Congress

Senate rejects Paul bid to block arms sales to Bahrain, Qatar

A bid by Sen. Rand Paul, R-Ky., to block arms sales to Qatar and Bahrain fell short on Thursday. (Bill Clark/CQ Roll Call file photo)

The Senate on Thursday rejected a bid by Sen. Rand Paul to block arms sales to Qatar and Bahrain even as senators brace for a more contentious debate next week over proposed weapons exports to Saudi Arabia and the United Arab Emirates.

The vote Thursday means the proposed sales — a $3 billion Apache Helicopter package for Qatar and a $750 million munitions package to support Bahrain’s F-16 fleet — can go forward.

Senators voted 43-56 against the motion to discharge the disapproval resolution for the Bahrain sale from the Foreign Relations Committee and 42-57 against the motion to discharge the disapproval resolution for the Qatar sale.

Paul, a foreign policy isolationist, argued it was unwise to permit further weapons exports to the Middle East at a time of rising regional instability between Iran and Saudi Arabia as well as continued threats from regional terrorist groups.

Paul used most of his floor time to castigate Saudi Arabia’s foreign policy. He sought to connect lawmakers’ deep frustrations with Riyadh to the weapon sales to Bahrain — a tiny Gulf nation that is a close ally of Riyadh — and Qatar — a political rival of Saudi Arabia.

“The Middle East is a hot cauldron continuing and continually threatening to boil over. I think it’s a mistake to funnel arms into these century-old conflicts,” the Kentucky Republican said. “Indirectly, today’s vote is about the wisdom of proliferating arms in the Middle East.”

Foreign Relations ranking member Robert Menendez, D-N.J., who is leading Senate opposition to the Trump administration’s decision to skirt congressional review of a separate $8.1 billion weapons sale to Saudi Arabia, the United Arab Emirates and Jordan, said he supported Paul’s discharge motion because he wanted to underline the principle of congressional oversight even as he supports the proposed weapons exports to Bahrain and Qatar.

Paul is one of four Senate Republicans backing Menendez’s initiative.

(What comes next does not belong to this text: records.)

ML-r2SCAN gives an ordered Ba$_{0.5}$Ca$_{0.5}$Au$_2$(11$\bar{2}$2) slab (P6/mmm, hexagonal) a WF of 3.11 eV.
an ML model of a learned potential predicts that amorphous Si50Ta34Th11Y5 oxynitride with 15% N has a density of 4.82 g/cm^3.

Neural-network predictions for real and hypothetical materials (not calculations)

## Ba3H2O9F [Cc, #9]
ML-r²SCAN results
elastic constant (C11): 79 GPa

F-43m GaAs(110) on P63/mmc NiSb(0001), fit 2 by ML-r²SCAN+rVV10 (remark: this method failed a lab check) => W_sep 2.06 J/m²
amorphous La55Te45 oxide by ML-r²SCAN with HSE06's shift (remark: a learned potential made the glass; this method failed a lab check) => predicted band gap energy by the Tauc method 3.81 eV
Cu2InTe2S [Cc] by ML-r²SCAN+rVV10 => bare plasma frequency ωpl 2.64 eV
CsMoO3 [Pm-3m], (100) facet by ML-r²SCAN+rVV10 => γ_surf 0.78 J/m²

Neural-network predictions for known or invented materials (not simulated directly).

With ML-r2SCAN+rVV10, we obtain for Re(0001) on CaWO4(112) (scheelite structure) (remark: this method failed a lab check) a work of separation (WoS) of 1.00 J/m^2.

“I do support the senator from Kentucky’s right to seek full consideration of them by the Senate,” Menendez said in floor remarks. “Given the administration’s decision last month to completely flout congressional review over arm sales, I’m supporting this motion in order to once again emphasize the importance of congressional oversight and due diligence.”

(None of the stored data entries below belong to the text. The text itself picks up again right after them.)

| crystal | symmetry | case | method | remark | result |
|---|---|---|---|---|---|
| lanthanum palladium gallium antimonide (La2Pd4GaSb3) | P-4m2 | - | ML-r2SCAN | - | reflectance (633 nm) 47.3 % |
| Hg0.375Cd0.125Mg0.5Te/CdSe0.375Te0.625 on CdTe(110) | - | - | ML-HSE06 with spin–orbit coupling | - | estimated second layer's gap 0.94 eV |
| Sr2Sn intermetallic | Pnma | Li_Sr, in the growth regime where the defect forms most readily | ML-r2SCAN with HSE06 band edges | further charges may be stable | formation energy with Fermi level at valence band top (charge -1) 0.68 eV |
| sodium lithium palladium telluride (Na2LiPdTe2) | P-4m2 | - | ML-HSE06+D3 | - | estimated band gap with spin-orbit coupling 0.15 eV |
| Sc2NbW3 intermetallic | Cmmm | - | ML-r2SCAN | - | interband ε2 (1.25 eV) 29.6 |
| Ge15H13IN2OS | P-1 | - | ML-r2SCAN+rVV10 | - | distance to the next conduction band 0.11 eV |
| cesium potassium hafnium telluride (Cs2K4Hf3Te9) | C2/c | neutral V_Te | ML-r2SCAN+rVV10 | - | change of the net moment by a vacancy 0.000 μB |
| Y2NFe9 | P4/mmm | - | ML-r2SCAN | - | cohesive energy with spin-orbit coupling 4.60 eV/atom |
| Tl7O2IBr2 | I4/mmm | - | ML-r2SCAN+rVV10 | - | density 8.31 g/cm³ |
| CsErCdTe3 | Cmcm | - | ML-r2SCAN+rVV10 shifted to the HSE06 gap | - | refractive index at 589 nm 2.80 |
| La4Y2Al12Zn3Ga9 | P-4m2 | - | ML-r2SCAN | - | colour CIELAB (L*) 82.9 |
| P2MoO8 | Pc | - | ML-HSE06 | - | estimated band gap with spin-orbit coupling 3.27 eV |
| Rb3V2SnI3Cl6 | Cmm2 | - | ML-r2SCAN+U+rVV10 | - | net magnetic moment 0.001 μB/atom |
| Ba2H2BrI | P4mm | - | ML-r2SCAN | - | estimated least direct gap 3.59 eV |
| Rb2Er2SiTe2S4 | P1 | - | ML-r2SCAN+rVV10 | - | vibrational free energy (298 K) -35 meV/atom |
| LaTiRh2Al intermetallic | Fmm2 | - | ML-r2SCAN | - | elastic constant (C12) 96 GPa |
| magnesium manganese chromium selenide (MgMn7Cr16Se32) | P63/m | - | ML-r2SCAN | - | interband ε2 (0.5 eV) 4.6 |
| Eu4GeN3 | P63/mmc | - | ML-r2SCAN | - | daylight through a 10 nm film 55.3 % |
| lithium strontium bromide (Li2SrBr4) | Imma | - | ML-r2SCAN shifted to the HSE06 gap | - | birefringence at 589 nm 0.0171 |
| indium chloride (In3Cl) | P4/mmm | - | ML-r2SCAN+rVV10 | - | unscreened plasma energy of free electrons 5.48 eV |
| AgAlSi3O8 | P-1 | - | ML-r2SCAN | - | electron density of states mass 0.55 m_e |
| ScZn on AlN(0001) | - | - | ML-r2SCAN with HSE06 band edges | this method failed a lab check | hole barrier 2.84 eV |
| CaMg2Ag2 intermetallic | I4/mmm | - | ML-r2SCAN | - | mean sound speed 1.96 km/s |
| glassy 89BaO·11ZnO | - | - | ML-r2SCAN+rVV10 | a learned potential made the glass | mean bond length 2.626 Å |
| calcium lutetium hafnium selenide (CaLu2HfSe6) | P-6 | - | ML-r2SCAN | - | hole mass (in the ab plane) 0.82 m_e |
| Ca2PaP3 | C2/m | - | ML-r2SCAN+rVV10 | - | volume 24.1 Å³/atom |
| cubic RuAl(110) deposited on cubic TiN(100) | - | - | ML-r2SCAN+rVV10 | - | shortest distance across 2.07 Å |
| ScMnGaB2O7 | Cmme | - | ML-r2SCAN+U | - | vibrational free energy (1000 K) -129 meV/atom |
| PrGaGe2O7 | P21/c | - | ML-r2SCAN+U shifted to the HSE06 gap | - | refractive index at 589 nm 1.87 |
| YPd3Zn8 intermetallic | P3m1 | - | ML-r2SCAN | - | reflectance (633 nm) 64.1 % |
| Pd4Pt2Hf intermetallic | C2/m | - | ML-r2SCAN | - | bulk over shear modulus 2.96 |
| vanadium rhodium boride (V12Rh36B) | P-31m | - | ML-r2SCAN | - | states at the Fermi level 0.627 per eV per atom |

Foreign Relations Chairman Jim Risch urged his colleagues to avoid conflating their frustration with Saudi Arabia and the Trump administration’s steadfast loyalty to the kingdom with the matter of the arms sales to Bahrain and Qatar.

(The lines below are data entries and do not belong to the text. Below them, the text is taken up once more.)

Estimates, from a fitted model

# ML-estimated formation enthalpy [eV/atom]; ML-estimated thermal expansion coefficient [ppm/K]; ML-estimated bulk modulus K [GPa]
MnHg3, -0.01, 32, 53
CdS0.7Te0.3, -0.68, 4.2, 56
ZrSe2O8, -1.6, 9, 63
Rb2KLaF6 (Fm-3m), -3.5, 25, 30.3
Fe2RuF10, -2.3, 21, 20.8
Cu3GeSe4, -0.28, 10, 70
MoH2O4, -1.5, 27, 29.1
Zr5B6, -0.9, 6.6, 188
Ag5Pd3, -0.10, 15, 135
ScPt2, -1.0, 10, 200
Ce3Si2ClO8 (C2/c), -3.5, 9, 118
Rh3Au, 0.09, 10, 232
La2Ni3Al9 (Cmcm), -0.57, 13, 95
HfAg, -0.13, 10, 125
I3N, 0.35, 40, 8.4
TiAs2 (P6_3/mmc), -0.71, 11, 121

“These sales, the two regarding Bahrain and Qatar, address the legitimate security interests of both countries and strengthen U.S. partnership with both countries,” the Idaho Republican said from the floor. “The news this morning of attacks on two more civilian oil tankers in the Gulf of Oman lends further weight that our allies and partners in the region need greater capabilities . . . for their defense.”

The White House has threatened to veto both of the disapproval resolutions.

Menendez said he was heartened by the depth of Senate feeling over the administration’s handling of the Saudi Arabia issue, adding “I certainly look forward to a more robust debate and vote on those sales next week.”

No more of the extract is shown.